However, because incoming complex orders may execute against resting 
simple orders in the leg market and adjusting the execution price of 
the leg may violate the limit price of the resting order, proposed Rule 
6.25.07(a) also provides protection for Customer orders, stating that 
where at least one party to a complex order transaction is a Customer, 
the transaction will be nullified if adjustment would result in an 
execution price higher (for buy transactions) or lower (for sell 
transactions) than the Customer's limit price on the complex order or 
individual leg(s). If any leg of a complex order is nullified, the 
entire transaction will be nullified.

-- Activity --
According to the passage on complex orders, what happens to the entire transaction if any leg of a complex order is nullified?

-- Data --

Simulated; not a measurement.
{"formula": "MoAl5", "space_group": "P6_322", "property": "surface energy and work function", "of": {"face": "(0 0 0 1)", "terminations": ["MoAl2, with 3 Al at 2.21 Å beneath it as cut", "3 Al, with MoAl2 at 2.21 Å beneath it as cut"]}, "method": {"name": "r²SCAN on a slab", "program": "dft", "known_error": "In our r²SCAN tests, work functions were 0.2 eV too low on average and up to 0.7 (37 faces of 16 crystals), and five elements' mean surface energies within 21% of measurement; compounds' are untested."}, "notes": ["The surface stress is rough: in our test on one face of a metal, it went from 0.8 to 1.9 N/m with the mesh and the thickness.", "The cut breaks 29.2 Al–Al (2.74 to 2.75 Å) and 14.6 Mo–Al (2.74 Å) bonds per nm², for the two new faces together.", "The slab's two sides differ, so its energy and stress are their means, and any pair of numbers is in the order of the terminations.", "The slab is bare and stoichiometric. A learned potential (PET-OMat) chose its cut and starting positions, from which r²SCAN relaxed it, with its middle held. A reconstruction may have been missed, and no other thickness was tried."], "caution": "Some of these results are doubtful; see the notes after them.", "values": {"mean_surface_energy_J_per_m2": 1.68, "work_function_eV": [4.13, 4.31], "mean_tensile_surface_stress_averaged_over_directions_N_per_m": 3.5, "outer_atoms_move_out_from_slab_middle_A": [{"Mo": -0.15, "Al": 0.11}, {"Al": 0.09}]}, "structure": {"cell": {"a": 4.873, "c": 8.83}, "sites": [["Mo", "2c", "1/3", "2/3", 0.25], ["Al", "2b", 0, 0, 0.25], ["Al", "2d", "1/3", "2/3", 0.75], ["Al", "6g", 0.6629, 0, 0]], "relaxed_in": "r²SCAN", "starting_structure": "a measured one from the Crystallography Open Database", "slab": {"atoms": 24, "thickness_A": 17.7, "surface_cell": {"a": 4.87, "b": 4.87, "gamma": 120.0}}}, "ground_state": {"method": "r²SCAN", "program": "dft", "energy_above_hull_meV_per_atom": 0, "magnetic_order": "none"}, "notes_on_the_results": {"notes": ["The final run, on a finer mesh than the relaxation's, leaves forces of up to 0.11 eV/Å, so the moves are rough."]}, "run_times": {"this_property": ["The learned potential PET-OMat, first guess at the structure, which DFT may not use (12 atoms): 8 s on 4 vCPUs (Intel Xeon).", "The learned potential PET-OMat, screening and relaxations of candidate slabs, 3 runs (at most 112 atoms): from 29 s (1 face) to 3.2 min (14 faces) on 16 vCPUs (AMD EPYC), summing to 4.4 min.", "r²SCAN relaxation in a fixed cell, 4 runs (cell with vacuum): from 31 s (24 atoms, 64 k-points, 5 steps) to 5.2 min (60 atoms, 25 k-points, 5 steps) on 16 vCPUs, summing to 11 min.", "r²SCAN single point, 6 runs: from 9 s (24 atoms, 144 k-points, cell with vacuum) to 83 s (60 atoms, 49 k-points, cell with vacuum) on 16 vCPUs, summing to 4.2 min.", "r²SCAN single point (12 atoms, 1,152 k-points): 15 s on 4 vCPUs (AMD EPYC).", "Together these used 5.3 vCPU-hours.", "These runs were for 4 cuts of its faces together."]}}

-- Exercise response --
The entire transaction will be nullified.